We are confronted with the difficulty that age is a very unsatisfactory yardstick, but it is the only one we have, unless we breach the principle upon which the present franchise is based. I feel that that would be a very hazardous thing to do. It was suggested by one hon. Gentleman speaking earlier that it might be a possibility that there might be some selective process. I personally reject that. I do not think it would be acceptable for a moment either to this House or to the country, and therefore we are driven to continue to rely upon age as a yardstick, and as the distinction by which we allot this privilege and this burden. Whatever may happen in the future in the way of legislation, will be related to age.

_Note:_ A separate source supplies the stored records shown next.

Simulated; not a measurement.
{"formula": "LuSb2O4I", "space_group": "P4/mmm", "property": "effective masses", "method": {"name": "r²SCAN without spin–orbit coupling or phonons, as the bare bands' conductivity masses, averaged over each edge's carriers at 300 K", "program": "The DFT code and BoltzTraP2 26.3.1", "known_error": "In our tests against HSE06 with spin–orbit coupling, r²SCAN's mean masses were 8% off for the electrons of 12 semiconductors and 13% off for the holes of nine, which were mostly too light."}, "notes": ["A carrier's mass is the harmonic mean over directions.", "The distance to the next band is the least at one k-point, among the states within 0.1 eV of the edge.", "Spin–orbit coupling on its heavy atoms can change the masses markedly.", "r²SCAN puts lutetium's filled 4f level too high, so it may form the valence top here or mix into it, where a real crystal's doesn't.", "Values are capped at 50 mₑ. A heavier mass is only rough, and the interpolation's noise can make it far too light.", "The remaining notes are on the crystal's structure and ground state.", "With spin–orbit coupling a gap in r²SCAN is usually too narrow, so it needn't be nearer the real one than the gap without."], "caution": "Some of these results are doubtful; see the notes after them.", "values": {"electron_mass_mₑ": 0.22, "electron_masses_by_direction_mₑ": {"in the ab plane": 0.19, "along c": 0.37}, "electron_density_of_states_mass_mₑ": 0.23, "effective_density_of_conduction_states_at_300_K_per_cm3": 2.7e+18, "conduction_bottom_at": "Γ", "distance_to_the_next_conduction_band_eV": 1.7, "hole_mass_mₑ": 0.63, "hole_masses_by_direction_mₑ": {"in the ab plane": 0.42, "along c": "over 50"}, "hole_density_of_states_mass_mₑ": 2.9, "effective_density_of_valence_states_at_300_K_per_cm3": 1.2e+20, "valence_top_at": "X", "distance_to_the_next_valence_band_eV": 0.31}, "structure": {"cell": {"a": 3.79, "c": 9.497}, "sites": [["Lu", "1a", 0, 0, 0], ["Sb", "2h", 0.5, 0.5, 0.2525], ["O", "4i", 0, 0.5, 0.1429], ["I", "1b", 0, 0, 0.5]], "relaxed_in": "r²SCAN", "starting_structure": "a calculated one from the Alexandria database"}, "ground_state": {"method": "r²SCAN", "program": "dft", "energy_above_hull_meV_per_atom": 19, "magnetic_order": "none"}, "notes_on_the_results": {"notes": ["Holes, whose edge lies at X: 0.42 mₑ in the ab plane and 610 along c, with a harmonic mean of 0.63. Their density-of-states mass, with all bands and valleys, is 2.89 mₑ. At the edge's own wavevector, the next band lies 0.59 eV lower. Among the states within 0.1 eV of the edge, that vertical distance falls to about 0.31 eV.", "With spin–orbit coupling the valence top is at R, so the holes' masses may differ from these.", "The remaining notes are on the crystal's structure and ground state.", "At its size, the gap in r²SCAN is typically 20 to 40% too narrow, by our tests, and can be under half the real one."]}, "run_times": {"this_property": ["r²SCAN single point with band energies, 3 runs (8 atoms, 72 k-points): from 8 s (bands at 1 k-point) to 35 s (bands at 170 k-points) on 4 vCPUs (Intel Xeon), summing to 61 s.", "r²SCAN single point with band energies, 4 runs (8 atoms, 72 k-points): from 7 s (bands at 320 k-points) to 21 s (bands at 250 k-points) on 16 vCPUs (Intel Xeon), summing to 54 s.", "BoltzTraP2, band interpolation and Boltzmann transport (8 atoms, 3 bands, 679 irreducible k-points): 24 s on 4 vCPUs (AMD EPYC).", "Together these used 20 vCPU-minutes."]}}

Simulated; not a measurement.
{"formula": "CsMn(SeO4)2", "space_group": "C2/m", "property": "Bader charges", "method": {"name": "r²SCAN, with Bader's analysis of the density", "program": "our DFT code", "known_error": "In our tests on over 100 crystals, our DFT code's and VASP's mean charges of an element differed by 0.01 e in the median, and by about 0.3 e at most, in perchlorates, where our DFT code's match a calculation with all the electrons."}, "notes": ["A Bader charge is not an oxidation state: in a salt it's usually smaller, and in an alloy it also counts how the atoms share the space.", "Our own script averages the atoms' charges, and gives any maximum of the density on a bond between two like atoms of a non-metal or metalloid to those atoms.", "The remaining notes are on the crystal's structure and ground state.", "r²SCAN can choose the wrong magnetic order, or give one to a crystal that really has none."], "caution": "The crystal's structure or ground state is in some doubt; see the notes after the results.", "structure": {"cell": {"a": 8.845, "b": 5.344, "c": 8.699, "beta": 93.29}, "sites": [["Cs", "2a", 0, 0, 0], ["Mn", "2c", 0, 0, 0.5], ["Se", "4i", 0.3721, 0, 0.6752], ["O", "4i", 0.2402, 0, 0.5377], ["O", "4i", 0.3186, 0, 0.8499], ["O", "8j", 0.014, 0.2502, 0.3401]], "relaxed_in": "r²SCAN", "starting_structure": "a calculated one, made by putting other elements into a structure from the Materials Project or the Crystallography Open Database and relaxing it with the learned potential PET-OMat"}, "values": {"mean_charges_e": {"Cs": 0.93, "Mn": 1.93, "Se": 2.97, "O": -1.1}, "mean_basin_volumes_Å3": {"Cs": 36.8, "Mn": 7.8, "Se": 8.5, "O": 16.3}}, "ground_state": {"method": "r²SCAN", "program": "our DFT code", "energy_above_hull_meV_per_atom": 30, "magnetic_order": "antiferromagnetic"}, "notes_on_the_results": {"notes": ["The basins leave out 7% of the cell, where the density is under 0.001 electrons per bohr³.", "The remaining notes are on the crystal's structure and ground state.", "In rougher runs, whose k-points may differ, another magnetic order lies only 0.4 meV per Mn above the one that is given, and has a gap in r²SCAN that is about 0.3 eV wider.", "Without a U, the gap in r²SCAN of a compound with moments on an open d shell can be several times too narrow."]}, "run_times": {"this_property": ["Our DFT code, r²SCAN single point with Bader charges (24 atoms, 120 k-points, spin-polarised): 45 s on 16 vCPUs (Intel Xeon)."]}}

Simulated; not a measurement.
{"formula": "SrNi2Si3", "space_group": "Cmcm", "property": "orbital make-up of the electronic states", "method": {"name": "r²SCAN, with Löwdin's projections of the states", "program": "our DFT code", "known_error": "In our tests on 61 crystals, our DFT code and VASP agreed within 0.05 eV on a centre and 1 point on a share nine times in ten, but another choice of orbitals often changes a share by 10 to 60% of itself, and typically moves a centre by 0.1 eV, or by 0.3 for an early metal's d and 0.7 for a metal's p."}, "notes": ["Our DFT code projects the states on free atoms' orbitals, made orthogonal by Löwdin's method, and our own script averages over energy, so counts and shares are approximate.", "A shell's centre is the mean energy of the middle 80% of its filled states, over all its element's atoms, and its marks are the means around their 10% and 90% points. Its count includes its share of the bonds, so a formally empty shell has one too.", "Energies are from the Fermi level, and states are counted down to −12 eV, or −17 for Si 3p. A shell may have gaps between its marks, so its centre is a mean and needn't be a level. Weight in a distant band can pull a mark far out, and the centre too.", "Densities of states are of both spins, and are converged to about 5%, except beside narrow peaks and in dips. Those at the Fermi level are averaged over about 0.1 eV, so beside a steep edge they take in its tail.", "The rest of the states lies in shells that aren't named, such as most elements' outer s, or in no orbital, as between the atoms. Most metals' empty p shells aren't projected on, so their neighbours' counts and shares take in part of that weight.", "The empty d shell of Sr is projected on for the shares, and not for the counts.", "The d shell of Sr is wide enough to take in part of the neighbours' states, so its weight at the Fermi level can be too high."], "structure": {"cell": {"a": 9.947, "b": 7.438, "c": 4.949}, "sites": [["Sr", "4c", 0, 0.1496, 0.25], ["Ni", "8e", 0.3094, 0, 0], ["Si", "4c", 0, 0.5829, 0.25], ["Si", "8g", 0.1978, 0.7791, 0.25]], "relaxed_in": "r²SCAN", "starting_structure": "a calculated one from the Alexandria database"}, "values": {"filled_shells": {"Ni 3d": {"electrons_per_atom": 8.9, "centre_eV": -2.96, "lower_mark_eV": -4.9, "upper_mark_eV": -1.4}, "Si 3p": {"electrons_per_atom": 3.2, "centre_eV": -4.49, "lower_mark_eV": -8.8, "upper_mark_eV": -1.1}}, "states_at_the_fermi_level_per_eV_per_atom": 0.2, "mean_states_per_eV_per_atom_in_ranges_from_the_fermi_level": {"−1.5 to 0 eV": 0.38, "−0.3 to 0 eV": 0.33, "0 to 0.3 eV": 0.18, "0 to 1.5 eV": 0.41}, "shares_at_the_fermi_level_percent": {"Si 3p": 41, "Ni 3d": 32, "Sr 4d": 13, "the rest": 13}, "states_at_the_fermi_level_per_eV_per_atom_of_its_element": {"Sr 4d": 0.16, "Ni 3d": 0.19, "Si 3p": 0.16}}, "ground_state": {"method": "r²SCAN", "program": "our DFT code", "energy_above_hull_meV_per_atom": 47, "magnetic_order": "none"}, "notes_on_the_results": {"notes": ["Within 1.5 eV of the Fermi level the density of states, per eV and atom and averaged over about 0.1 eV, is highest (0.61) at +0.80 eV. Within 1.5 eV of the Fermi level it is lowest (0.15) at +0.10 eV."]}, "run_times": {"this_property": ["Our DFT code, r²SCAN single point with density of states, 2 runs (12 atoms, 252 k-points, 1,573-point k-mesh for the density of states): 21 to 24 s each on 16 vCPUs (AMD EPYC).", "Of these, the runs added for the analysis of the shells (methods run: r²SCAN) used 6.4 vCPU-minutes.", "Of these, the runs added for the analysis of the Fermi level (methods run: r²SCAN) used 5.6 vCPU-minutes.", "A calculation may also rest on runs that weren't added for it."]}}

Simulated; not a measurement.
{"formula": "YAgZn3", "space_group": "Cmcm", "property": "Bader charges", "method": {"name": "r²SCAN, with Bader's analysis of the density", "program": "our DFT code", "known_error": "In our tests on over 100 crystals, our DFT code's and VASP's mean charges of an element differed by 0.01 e in the median, and by about 0.3 e at most, in perchlorates, where our DFT code's match a calculation with all the electrons."}, "notes": ["Sites are numbered by element in the order of the structure's list, and are given only where an element's atoms differ by 0.05 e or more.", "A Bader charge is not an oxidation state: in a salt it's usually smaller, and in an alloy it also counts how the atoms share the space.", "Our own script averages the atoms' charges, and gives any maximum of the density on a bond between two like atoms of a non-metal or metalloid to those atoms.", "Electrons between the atoms, as in an electride, count as an atom's unless the density has a maximum there."], "structure": {"cell": {"a": 6.321, "b": 10.3, "c": 5.718}, "sites": [["Y", "4c", 0, 0.2311, 0.25], ["Ag", "4c", 0, 0.9027, 0.25], ["Zn", "4c", 0, 0.659, 0.25], ["Zn", "8e", 0.2998, 0, 0]], "relaxed_in": "r²SCAN", "starting_structure": "a calculated one from the Alexandria database"}, "values": {"mean_charges_e": {"Y": 1.73, "Ag": -0.79, "Zn": -0.31}, "charges_of_unlike_sites_e": {"Zn1": -0.56, "Zn2": -0.19}, "mean_basin_volumes_Å3": {"Y": 17.2, "Ag": 22.7, "Zn": 17.7}}, "ground_state": {"method": "r²SCAN", "program": "our DFT code", "energy_above_hull_meV_per_atom": 62, "magnetic_order": "none"}, "run_times": {"this_property": ["Our DFT code, r²SCAN single point with Bader charges (10 atoms, 504 k-points): 66 s on 4 vCPUs (Intel Xeon)."]}}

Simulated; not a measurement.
{"formula": "NaCO2Cl", "space_group": "C2/m", "property": "orbital make-up of the electronic states", "method": {"name": "r²SCAN, with Löwdin's projections of the states", "program": "our DFT code", "known_error": "In our tests on 61 crystals, our DFT code and VASP agreed within 0.05 eV on a centre and 1 point on a share nine times in ten, but another choice of orbitals often changes a share by 10 to 60% of itself, and typically moves a centre by 0.1 eV, or by 0.3 for an early metal's d and 0.7 for a metal's p."}, "notes": ["Our DFT code projects the states on free atoms' orbitals, made orthogonal by Löwdin's method, and our own script averages over energy, so counts and shares are approximate.", "A shell's centre is the mean energy of the middle 80% of its filled states, over all its element's atoms, and its marks are the means around their 10% and 90% points. Its count includes its share of the bonds, so a formally empty shell has one too.", "What a shell has below the lowest energy that is counted, as in the 2s bands of N, O and F, is left out, so its count can be short.", "Energies are from the valence-band top, and states are counted down to −12 eV. A shell may have gaps between its marks, so its centre is a mean and needn't be a level. Weight in a distant band can pull a mark far out, and the centre too.", "The shares of the highest filled and the lowest empty state are means over any states that are degenerate with them. Those within 0.3 eV can differ, since a flatter band nearby can outweigh that state.", "The remaining notes are on the crystal's structure and ground state.", "The gap in r²SCAN is typically 20 to 30% too narrow, by our tests."], "caution": "Some of these results are doubtful; see the notes after them.", "values": {"filled_shells": {"C 2p": {"electrons_per_atom": 1.7, "centre_eV": -6.65, "lower_mark_eV": -7.0, "upper_mark_eV": -6.3}, "O 2p": {"electrons_per_atom": 4.5, "centre_eV": -5.21, "lower_mark_eV": -7.9, "upper_mark_eV": -2.8}, "Cl 3p": {"electrons_per_atom": 5.8, "centre_eV": -0.48, "lower_mark_eV": -1.1, "upper_mark_eV": -0.1}}, "shares_within_0.3_eV_of_the_valence_band_top_percent": {"Cl 3p": 98, "O 2p": 1, "the rest": 1}, "shares_within_0.3_eV_of_the_conduction_band_bottom_percent": {"O 2p": 4, "Cl 3p": 1, "C 2p": 1, "the rest": 95}, "shares_of_the_highest_filled_state_percent": {"Cl 3p": 99}, "shares_of_the_lowest_empty_state_percent": {"O 2p": 3, "the rest": 97}}, "structure": {"cell": {"a": 5.437, "b": 5.514, "c": 6.716, "beta": 113.91}, "sites": [["Na", "2a", 0, 0, 0], ["C", "2c", 0, 0, 0.5], ["O", "4i", 0.1358, 0, 0.4041], ["Cl", "2b", 0, 0.5, 0]], "relaxed_in": "r²SCAN", "starting_structure": "a calculated one from the Alexandria database"}, "ground_state": {"method": "r²SCAN", "program": "our DFT code", "energy_above_hull_meV_per_atom": 39, "magnetic_order": "none"}, "notes_on_the_results": {"notes": ["The rest of the states lies in shells that aren't named, such as most elements' outer s, or in no orbital, as between the atoms. At the conduction-band bottom it is so large that the named shells are a poor description. Most metals' empty p shells aren't projected on, so their neighbours' counts and shares take in part of that weight."]}, "run_times": {"this_property": ["Our DFT code, r²SCAN single point with density of states (5 atoms, 196 k-points, 2,025-point k-mesh for the density of states): 5 s on 16 vCPUs (Intel Xeon)."]}}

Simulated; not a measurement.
{"formula": "La2RuIrGe4", "space_group": "Amm2", "property": "Mössbauer parameters", "of": {"nucleus": "193Ir"}, "method": {"name": "r²SCAN", "program": "our DFT code", "known_error": "In our tests its isomer shifts missed 7 measured ones by 0.12 mm/s on average, of a range of 2.5, but none was in an alloy."}, "notes": ["The parameters are for atoms at rest. They are calculated with harder PAW data than usual. Velocities are for the γ ray of 73 keV. The splitting has the sign of eQVzz, for the ground level's tabulated quadrupole moment Q of +751 mb (Stone, IAEA, INDC(NDS)-0833, 2021).", "The isomer shift is against Ir metal, from the density at the nucleus by a straight line that is fitted to the measured shifts of 7 sites. So few sites make the known error itself unsure, and five of them are complex ions, which we calculated in salts of our own choice. We have compared this nucleus's splitting with measurement in only one oxide, where they agreed.", "Spin–orbit coupling is left out, which can move the gradients at and beside Ir. In our tests it moved some heavy elements' by next to nothing, and Bi's in Bi₂Se₃ by over half.", "In our repeats, our DFT code's and VASP's largest splittings of this nucleus differed by over a quarter in 8 of 34 crystals."], "structure": {"cell": {"a": 4.368, "b": 4.409, "c": 17.319}, "sites": [["La", "2a", 0, 0, 0], ["La", "2b", 0.5, 0, 0.2179], ["Ru", "2a", 0, 0, 0.7889], ["Ir", "2b", 0.5, 0, 0.4291], ["Ge", "2a", 0, 0, 0.3575], ["Ge", "2a", 0, 0, 0.6507], ["Ge", "2b", 0.5, 0, 0.5681], ["Ge", "2b", 0.5, 0, 0.8579]], "relaxed_in": "r²SCAN", "starting_structure": "a calculated one from the Open Quantum Materials Database"}, "values": {"sites": {"Ir": {"isomer_shift_mm_per_s": 0.46}}}, "ground_state": {"method": "r²SCAN", "program": "our DFT code", "energy_above_hull_meV_per_atom": 38, "magnetic_order": "none"}, "notes_on_the_results": {"notes": ["By Löwdin's projections, Ir's d orbitals hold 8.09 electrons, and dxy + dx²−y² − (dxz + dyz)/2 − dz² is −0.04, with z along the axis of Vzz. These counts move charge from anions to cations, so they compare only between sites with like neighbours, and to about 0.03 electron. A positive imbalance makes Vzz more positive, but uneven p orbitals, which aren't counted, often outweigh it."]}, "run_times": {"this_property": ["Our DFT code, r²SCAN single point with electric field gradients, 2 runs (8 atoms, 800 eV cutoff): 72 s (1,188 k-points) and 2.5 min (2,560 k-points) on 16 vCPUs (AMD EPYC).", "Our DFT code, r²SCAN single point (8 atoms, 512 k-points): 50 s on 4 vCPUs (AMD EPYC).", "Together these used 63 vCPU-minutes."]}}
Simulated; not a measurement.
{"formula": "LaIrPdP2", "space_group": "P4/nmm", "property": "Mössbauer parameters", "of": {"nucleus": "193Ir"}, "method": {"name": "r²SCAN", "program": "our DFT code", "known_error": "In our tests its isomer shifts missed 7 measured ones by 0.12 mm/s on average, of a range of 2.5, but none was in an alloy."}, "notes": ["The parameters are for atoms at rest. They are calculated with harder PAW data than usual. Velocities are for the γ ray of 73 keV. The splitting has the sign of eQVzz, for the ground level's tabulated quadrupole moment Q of +751 mb (Stone, IAEA, INDC(NDS)-0833, 2021).", "The isomer shift is against Ir metal, from the density at the nucleus by a straight line that is fitted to the measured shifts of 7 sites. So few sites make the known error itself unsure, and five of them are complex ions, which we calculated in salts of our own choice. We have compared this nucleus's splitting with measurement in only one oxide, where they agreed.", "Spin–orbit coupling is left out, which can move the gradients at and beside Ir. In our tests it moved some heavy elements' by next to nothing, and Bi's in Bi₂Se₃ by over half.", "In our repeats, our DFT code's and VASP's largest splittings of this nucleus differed by over a quarter in 8 of 34 crystals."], "values": {"sites": {"Ir": {"isomer_shift_mm_per_s": 0.54}}}, "structure": {"origin_choice": 2, "cell": {"a": 4.286, "c": 9.563}, "sites": [["La", "2c", 0.25, 0.25, 0.2544], ["Ir", "2c", 0.25, 0.25, 0.606], ["Pd", "2a", 0.75, 0.25, 0], ["P", "2b", 0.75, 0.25, 0.5], ["P", "2c", 0.25, 0.25, 0.8562]], "relaxed_in": "r²SCAN", "starting_structure": "a calculated one from the Open Quantum Materials Database"}, "ground_state": {"method": "r²SCAN", "program": "our DFT code", "energy_above_hull_meV_per_atom": 0, "magnetic_order": "none"}, "notes_on_the_results": {"notes": ["By Löwdin's projections, Ir's d orbitals hold 8.00 electrons, and dxy + dx²−y² − (dxz + dyz)/2 − dz² is −0.12, with z along the axis of Vzz. These counts move charge from anions to cations, so they compare only between sites with like neighbours, and to about 0.03 electron. A positive imbalance makes Vzz more positive, but uneven p orbitals, which aren't counted, often outweigh it."]}, "run_times": {"this_property": ["Our DFT code, r²SCAN single point with electric field gradients, 2 runs (10 atoms, 800 eV cutoff): 41 s (1,152 k-points) and 88 s (2,250 k-points) on 16 vCPUs (AMD EPYC).", "Our DFT code, r²SCAN single point (10 atoms, 486 k-points): 18 s on 4 vCPUs (AMD EPYC).", "Together these used 36 vCPU-minutes."]}}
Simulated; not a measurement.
{"formula": "BaIrAl3", "space_group": "Pm-3m", "property": "optical response and colour of a metal", "method": {"name": "r²SCAN", "program": "dft", "known_error": "In our tests on 21 metals, its reflectance near 633 nm missed the measured one by 4 percentage points in the median, but by 19 to 28 in copper, TiN and AuAl₂, and in an earlier test by 38 in VN."}, "notes": ["The spectrum is that of independent particles, without local fields or spin–orbit coupling. The free electrons' damping isn't calculated, but taken as 0.1 eV. The transitions between bands are smeared by 0.1 eV, and their lifetimes, which would smooth peaks and dips, are left out.", "A reflectance is a flat surface's at normal incidence, and the colour is that of its mirror reflection in daylight. They and ε are means over polarisations. The film is free-standing and has that mean ε, and the sunlight is AM1.5G. The sphere is far smaller than the wavelength, and a value for a range is a mean over photon energy.", "The lowest plasmon is taken as the first energy at which ε₁ rises through zero with an ε₂ under 2, or under 5 if that zero is sharp. The strongest peak of energy loss can lie far higher. Over 8 eV ε₁ often grazes zero, so the plasmon can be many eV wide, and another zero could have counted. Its energy hasn't been tested against measurement."], "caution": "The crystal's structure or ground state is in some doubt; see the notes after the results.", "values": {"unscreened_plasma_energy_of_free_electrons_eV": 2.59, "lowest_plasmon_eV": 12.39, "interband_onset_eV": null, "reflectance_percent": {"450 nm": 51, "550 nm": 44, "633 nm": 41, "650 nm": 40}, "permittivity_at_633_nm": {"ε1": 13, "ε2": 12}, "interband_ε2": {"0.5 eV": 20, "0.75 eV": 16, "1 eV": 13, "1.25 eV": 11, "1.5 eV": 9.5, "2 eV": 12, "3 eV": 19, "5 eV": 6.8}, "colour_CIELAB": {"L*": 72, "a*": 0, "b*": -6, "C*": 6}, "sunlight_absorbed_by_an_opaque_piece_percent": 57, "daylight_through_a_10_nm_film_percent": 27, "absorption_of_a_small_sphere_in_water_um2_per_um3": {"400 to 700 nm": 9.3, "700 to 1350 nm": 5.5}, "mean_interband_ε2_from_800_to_2500_nm": 13}, "structure": {"cell": {"a": 4.834}, "sites": [["Ba", "1a", 0, 0, 0], ["Ir", "1b", 0.5, 0.5, 0.5], ["Al", "3c", 0, 0.5, 0.5]], "relaxed_in": "r²SCAN", "starting_structure": "a calculated one from the Alexandria database"}, "ground_state": {"method": "r²SCAN", "program": "dft", "energy_above_hull_meV_per_atom": 100, "magnetic_order": "none"}, "notes_on_the_results": {"notes": ["The mean ε₁ first rises through zero at 0.62 eV, but with an ε₂ of 20 that is too damped to count as a plasmon. The lowest zero that is sharp, or has little loss, is the plasmon at 12.39 eV.", "Up to 8 eV, the mean ε₂ of the transitions between bands has a local peak of 21 at 2.8 eV. It is already over 1 at 0.3 eV, the lowest energy that is looked at, so no onset is given. A clear window, in which it stays under 1 just above the plasmon, is looked for only where the plasmon lies under 5 eV.", "The absorption of a small sphere of it in water has no strong, clear peak between 0.5 and 5 eV, but rises to 68 μm² per μm³ by 5 eV. The sphere's plasmon needs ε₁ near −3.5 and a small ε₂.", "The remaining notes are on the crystal's structure and ground state.", "Another structure of this formula, one from OQMD in space group Imma, lies 94 meV per atom below the crystal."]}, "run_times": {"this_property": ["r²SCAN single point with independent-particle optics (5 atoms, 9×9×9 k-mesh, 62 bands, k·p interpolation between the k-points): 24 s on 4 vCPUs (Intel Xeon)."]}}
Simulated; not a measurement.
{"formula": "Ba2AuIn2", "space_group": "C2/m", "property": "electric field gradients and quadrupole couplings", "method": {"name": "r²SCAN", "program": "dft", "known_error": "In our tests on 74 crystals, 83 quadrupole couplings of various elements lay typically 10% from the measured ones, and within 25% four times in five, though small ones can be far off."}, "notes": ["The gradients are for atoms at rest. Vzz is the tensor's principal value of largest size. A coupling is the size of eQVzz/h, for the isotope's tabulated quadrupole moment Q (Stone, IAEA, INDC(NDS)-0833, 2021). A site's number counts its element's sites in the structure's order. The gradients are calculated with harder PAW data than usual, which can change the gradients at elements other than Au by about a tenth.", "Spin–orbit coupling is left out, which can move the gradients at and beside Au and In. In our tests it moved some heavy elements' by next to nothing, and Bi's in Bi₂Se₃ by over half."], "caution": "Some of these results are doubtful; see the notes after them.", "values": {"sites": {"Ba1": {"Vzz_1e21_V_per_m2": 7.94, "asymmetry": 0.09, "isotope": "137Ba", "quadrupole_coupling_size_MHz": 45.3, "highest_NQR_line_MHz": 22.7}, "Ba2": {"Vzz_1e21_V_per_m2": -3.69, "asymmetry": 0.08, "isotope": "137Ba", "quadrupole_coupling_size_MHz": 21.1, "highest_NQR_line_MHz": 10.5}, "In1": {"Vzz_1e21_V_per_m2": 4.09, "asymmetry": 0.98, "isotope": "115In", "quadrupole_coupling_size_MHz": 76.3, "highest_NQR_line_MHz": 11.7}, "In2": {"Vzz_1e21_V_per_m2": 10.6, "asymmetry": 0.44, "isotope": "115In", "quadrupole_coupling_size_MHz": 198, "highest_NQR_line_MHz": 32.4}}}, "structure": {"cell": {"a": 12.747, "b": 4.628, "c": 12.591, "beta": 112.73}, "sites": [["Ba", "4i", 0.0163, 0, 0.1615], ["Ba", "4i", 0.1891, 0, 0.6189], ["Au", "4i", 0.3201, 0, 0.1795], ["In", "4i", 0.3025, 0, 0.943], ["In", "4i", 0.4749, 0, 0.6122]], "relaxed_in": "r²SCAN", "starting_structure": "a calculated one from the Alexandria database"}, "ground_state": {"method": "r²SCAN", "program": "dft", "energy_above_hull_meV_per_atom": 86, "magnetic_order": "none"}, "notes_on_the_results": {"notes": ["By Löwdin's projections, Au's d orbitals hold 9.65 electrons, and dxy + dx²−y² − (dxz + dyz)/2 − dz² is −0.03, with z along the axis of Vzz. These counts move charge from anions to cations, so they compare only between sites with like neighbours, and to about 0.03 electron. A positive imbalance makes Vzz more positive, but uneven p orbitals, which aren't counted, often outweigh it.", "At Ba1, Ba2, In1 and In2, a coarser mesh of k-points may change the gradient by up to a quarter, or by 0.04 × 10²¹ V/m² where it is small.", "Where the asymmetry is near 1, Vzz's sign and axis say little."]}, "run_times": {"this_property": ["r²SCAN single point with electric field gradients, 2 runs (10 atoms, 800 eV cutoff): 70 s (540 k-points) and 2.4 min (1,152 k-points) on 16 vCPUs (AMD EPYC).", "r²SCAN single point (10 atoms, 288 k-points): 14 s on 16 vCPUs (AMD EPYC).", "Together these used 61 vCPU-minutes."]}}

The hon. Member for Bristol, South-East claimed that he would like to see a great deal more interest in the activities of Parliament, and that he had found, as other hon. Members and I have found, that there is great and intelligent interest in political matters amongst the age group to which we are directing our attention. I hope I will not be thought unduly flippant or showing any disrespect if I say that it is conceivable that the more young people learn about this place, the less interest in it they might have.

Hon. Members

Oh.

Dr. Dickson Mahon

Because speeches like this one, perhaps?

Mr. Leavey

That is a cruel cut from the hon. Gentleman, to which I will not respond in kind, although it would seem that the House would be more amused by interchanges between the two Front Benches below the Gangway, which are sometimes a good deal more amusing and entertaining than some of the set-piece speeches.

Mr. Emrys Hughes

And more to the point.

Mr. Leavey

The question is whether giving the vote to a larger number of people would automatically mean that we should have a larger number of members of the community interested and active in political affairs. I do not know, but I think that that is one of those things which those hon. Gentlemen who are privileged to be called "learned" in this House would call a non sequitur. It does not seem to me to follow automatically that, because a greater number of people should be given the opportunity to vote, they would automatically, in the nature of things, take a greater interest in Parliament, and there is the point of view that that is not altogether desirable. I think we have all accepted that in education and in our schools, party politics should be excluded, that interest should be stimulated in the affairs of the country in matters that are going to be currently of interest, but that party differences in politics should be eliminated. We know here that the real political fight means nothing if the party element is not present, and I am—

Mr. Emrys Hughes

rose in his place, and claimed to move, That the Question be now put; but Mr. SPEAKER withheld his assent and declined then to put that Question.

Mr. Leavey

I was trying to make the point that it is questionable, and I am not sure that I am convinced by the arguments that, by increasing the electorate, we thereby add strength and vigour to the Parliamentary process and political—

Mr. Emrys Hughes

I beg to move, That the debate be now adjourned.

Mr. Speaker

The hon. Member cannot move that Motion while another hon. Member is speaking.

Mr. Leavey

While the hon. Member may not agree with me, may I say that I have the same rights as any other hon. Member to put my point of view.

Mr. Lipton

rose in his place, and claimed to move, That the Question be now put; but Mr. SPEAKER withheld his assent and declined then to put that Question.

Mr. Leavey

I was delayed for a few moments by those interruptions. I hope to conclude what I was about to say. The next point that I should like to make is that it has been—

It being Four o'clock, the debate stood adjourned.

Debate to be resumed upon Friday next.